In the comments about Big Data, which two kinds of applications are BigData and MapReduce said to be useless for?

[EXCERPTED TEXT]
________________

The worry is that some idiotic companies in the IT sector are pushing BigData and MapReduce for enterprise applications such as payroll or HR.
BigData and MapReduce is perfect for search engines but useless for applications such as CRM and ERP.
You may not realize it, but data is far and away the most critical element in any computer system. Data is all-important. It’s the center of the universe. A managing director at JPMorgan Chase was quoted as calling data “the lifeblood of the company.” A major tech conference held recently (with data as its primary focus) …
"If a company that’s been around for years suddenly argues that it needs Big Data techniques to run its business, it must mean that either [...] or it's been hobbling along forever with systems that don’t quite work. Either of those claims would be hard to believe."
The second is all too believeable, and is keeping me in a job right now ...
It isn't what you've got, its how you use it.
I talked to a recruitment consultant a while ago who pointed out that all the recruitment companies have gone "big data." That is, they do word frequency analysis on CVs and just search on a big pile of "stuff" and take the top CVs on the list.
So now you have to keep repeating keywords, add abbreviations in brackets and that sort of thing to make sure your CV ends up on page 1 of the search results.
They have replaced personal knowledge and relationships with a technical solution which will inevitably lead to poorer quality but greater quantity of words in people's CVs. I'd be surprised if people weren't already using white-on-white text to bump their CV's visibility to the search engine.
By destructuring the data they've increased their storage costs, removed information from the system and now they have to keep tweaking the systems to stop them being gamed. Sending a slightly irrelevant advert to someone is one thing, but making business decisions about personnel suitability based on this stuff is dangerous. The reason we have structure is because it organises data into easily understood information. A word-cloud from a comment box might be fine for an initial analysis of what people are talking about, but it doesn't tell you what they are saying - the data is there, the information has been removed.
"Is it true that this kind of data can’t be managed easily, quickly and without painful pre-processing using a relational database, the designated dinosaur of the Big Data crowd? Possibly."
In practice the last thing you want is a relational database.
Single record per item (aka Model 204) is much easier to work with and much faster. If data comes from multiple sources, it won't be consistent and almost any field chosen for an index won't be present for some of the data.
If you have to fix that first in order to load into a relational database, I'll be done before you get started.

________________

[PROVIDED DATA]
First-principles data

With RPBE, we obtain for a single Cu atom adsorbed on a pseudomorphic Ru bilayer on Ir(111) (remark: the same calculation in r2SCAN+rVV10 missed its lab check on metal adatoms; the added element's arrangement is assumed) an atomic adsorption energy with respect to the isolated atom (negative means binding) of -2.686 eV. With r²SCAN-D4//ωB97X-D3(BJ), we obtain for gaseous RuS (name: ruthenium monosulfide) (remark: not checked against measurements; a ground state's spin is unsure) an adiabatic ionisation energy of 8.37 eV. With r²SCAN + T-matrix and Boltzmann transport, we obtain for an Au-for-Ga substitution (AuGa) in zinc-blende GaAs in #216 (charge state -2, free-carrier scattering neglected, defect concentration 1 × 10²⁰ cm⁻³) (remark: this method missed its lab check on dopants that give free carriers) a mean rate of pure mass-difference scattering of phonons by defects at 0.5 THz of 0.040 ns⁻¹, a mean rate of pure mass-difference scattering of phonons by defects at 1 THz of 1.1 ns⁻¹, a mean rate of pure mass-difference scattering of phonons by defects at 1.5 THz of 24 ns⁻¹, a mean rate of pure mass-difference scattering of phonons by defects at 2 THz of 63 ns⁻¹, a mean rate of pure mass-difference scattering of phonons by defects at 3 THz of 25 ns⁻¹ and a mean rate of pure mass-difference scattering of phonons by defects at 4 THz of 9.1 ns⁻¹. Calculations on Ge-doped polar orthorhombic ZrO₂ (Pca2₁) with Ge on 6.25% of cation sites ((111) film, +1% biaxial strain, Zr₃₀Ge₂O₆₄ SQS cell, homogeneous polarization switching via Pbcm with O crossing the cation planes) with HSE06 on r²SCAN+rVV10 geometries yield a calculated energy band gap (at the transition state) of 5.08 eV. With DFT-PBEsol, we obtain for Si segregated at the Σ3 (112)[11̄0] symmetric tilt grain boundary in fcc Al (areal solute density 1/0.78 nm⁻²) (remark: the same calculation in r2SCAN missed its lab check) a ΔE_seg for the most stable segregation site, bulk Al substitutional reference (negative = attractive) of -0.18 eV. With r²SCAN+rVV10, we obtain for a free-standing rock-salt (Fm-3m) ZnO(110) slab with 3 cation layers (bare surfaces) (remark: not checked against measurements; unsure, as the film's gap is nearly or fully closed in r2SCAN+rVV10; it may have no barrier to the lower form; only metastable) a specific surface energy (mean of both faces) of 2.18 J/m², a formation energy E_f with respect to bulk wurtzite (P63mc) of 1310.1 meV per cation, a relative energy (vs. this slab's lowest-energy structure found) of 43 meV per cation and a magnitude of the vacuum potential step across the slab of 0.00 eV. Calculations on the reaction Si-Si + HF → Si-F + H-Si of one molecule with one Si-Si bond in hydrogenated amorphous Si network (H₁₂Si₁₀₈) in which 10% of the atoms are H (reaction at one typical bond 2.36 Å long, with 4 Si around the attacked silicon and 4 Si around the outgoing one, whose remaining bonds lie 88°, 102° and 111° from the reacting bond) with r²SCAN+rVV10 (remark: barely checked against measurements; a learned potential made the glass; probably about 0.2 eV too low, to judge by coupled cluster on molecules; the highest of 2 saddles) yield a ΔE‡ relative to the molecule's lowest minimum beside the bond of 1.01 eV. Calculations on a free-standing (001) film of 6 cation layers cut from polar orthorhombic (Pca21) HfO2 (polar axis c, 1×2 cell, with 1 × (O²⁻ added on the positive face and O²⁻ taken off on the negative face) per 52 Å² cell) with LDA on r²SCAN+rVV10 geometries (remark: not checked against measurements) yield a specific surface energy (mean of both faces) of 2.22 J/m², an energy with respect to the bulk monoclinic (P21/c) phase of 654.4 meV per cation, a bulk energy of the parent phase with respect to monoclinic P21/c bulk of 48.6 meV per cation and a vacuum level offset ΔE_vac (positive polar face minus negative polar face) of -0.49 eV. Calculations on gaseous WSF3 (name: trifluorosulfidotungsten) with r²SCAN-D4//ωB97X-D3(BJ) (remark: not checked against measurements) yield a vertical ionisation energy (VIE) of 8.77 eV, an adiabatic ionisation energy of 7.91 eV, a vertical EA of 1.33 eV, an electron affinity E(optimized neutral) − E(optimized anion) of 2.06 eV and a vertical electron detachment energy of the anion of 2.81 eV. Calculations on a C atom (in a molecule with no bond to the surface; bonded to 3 H and N; one of 4 alike) of intact adsorbed SiMe2(NMe2)2 on α-cristobalite SiO2(101) with 4.9 single silanols per nm² (coverage 0.61 per nm²) with HSE06 ΔSCF on r²SCAN+rVV10 geometries (remark: its lab check passed, but had no case like this) yield a C 1s core ionization energy (relative to the vacuum level of the surface with no adsorbate, calibrated using one experimental peak) of 291.13 eV. With RPBE//rev-vdW-DF2, we obtain for the reaction SiHF3* → SiF3* + H* on Si/Ti-terminated Ti5Si3(0001) (remark: not checked against measurements; the program warned about an electronic state; its magnetic state may differ from rev-vdW-DF2's) a surface reaction energy ΔE, each adsorbate in its own cell of -1.01 eV. Calculations on P6_3mc ZnO with a substitutional H_O concentration of 8.8×10²⁰ cm⁻³ (2.08% of O sites) (periodic dopant array, charge state q = 0, cell fixed to the undoped r2SCAN lattice, local symmetry 3m, no SOC) with HSE06 on r²SCAN geometries (remark: not checked against measurements; another form is close in energy, and other methods may prefer it) yield a dopant-induced VB edge shift (host-core reference) of -0.040 eV, a VBM spectral weight of 92 %, a projection of the VBM state onto H of 0.0 %, a conduction-band shift ΔE_c relative to the undoped crystal, aligned at the host cores of 0.042 eV, a spectral weight retained by the conduction band edge of 97 % and a CBM weight on H of 1.7 %.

| Compound | Case | Functional | Remark | Energy relative to the bulk β (C2/m) phase and free H2O at 0 K [meV per cation] |
|---|---|---|---|---|
| freestanding 6-cation-layer (-201) slab cleaved from bulk C2/m β-Ga2O3 | indexing cell 12.2 × 3.0 × 5.8 Å, surface cell 2×1, H2O coverage per face: 4 per 45 Å² | PBEsol on r²SCAN+rVV10 geometries | not checked against measurements | -175.1 |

Calculated properties

| Compound | Space group | Case | measured | Functional | Remark | Result |
|---|---|---|---|---|---|---|
| NiSi (nickel silicide) | Pmmn | (0 0 1) slab, 14.0 Å thick | NiSi (Pnma): work function = 4.82 eV | PBEsol | - | work function 4.56 eV |
| (0 1 0)-oriented GeSi₃C₃Sn surface | Cm | 6.9 Å thick | - | PBE | - | valence band maximum below the vacuum level 4.64 eV |
| ZrTaSnSe₆ (zirconium tantalum tin selenide) | - | 2D sheet | - | r2SCAN | doubtful: it includes the strain energy of another functional's geometry | E_f -0.93 eV atom⁻¹ |
| TiWO₅ (titanium tungsten oxide) | Pmn2₁ | (1 0 0) slab, 3.8 Å thick | - | revPBE | - | valence band maximum below the vacuum level 6.56 eV |
| (10-10)-oriented wurtzite BP surface | P6₃mc | 13.8 Å thick | - | PBE+D4 | - | valence band maximum below the vacuum level 5.04 eV |
| (1 1 1)-oriented Pd surface | - | 17.9 Å thick | bulk Pd (Fm-3m): band gap = 0 eV (a metal, no gap) | WC | - | computed E_gap 0.00 eV |
| MgCdGe₂P₄ | I-4 | - | - | PBEsol | - | E_f -0.20 eV atom⁻¹ |
| HfZrN2 | P-6m2 | (11-20) surface, 4.8 Å film | - | PBE | - | mean distance to the closest neighbouring atom 2.114 Å; slab thickness between the outermost nuclei 3.059 Å; minimum interatomic distance 2.055 Å |
| Be₃Ni intermetallic | I4/mmm | - | - | PBEsol | - | lattice parameter along the a axis 3.127 Å; length of lattice vector c 6.794 Å |
| MgZn₃O₄ (magnesium zinc oxide) | Cm | (0 1 0) slab, 6.5 Å thick | MgZn3O4 (alloy, P63mc): band gap = 3.83 eV (film, optical absorption) | PBE+D3(BJ) | - | computed E_gap 1.84 eV |
| (0 1 0)-oriented MnP-type PdGe surface | - | 5.3 Å thick | - | PBE | - | computed E_gap 0.00 eV |
| TiMoS₃Te | P3m1 | neutral sulfur vacancy (site 2 of 3), 24-atom simulation cell | - | PBE+D3(BJ) | doubtful | net magnetic moment of the simulation cell (spin only) 0.002 μB |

________________

[WRITTEN SOLUTION]
CRM and ERP.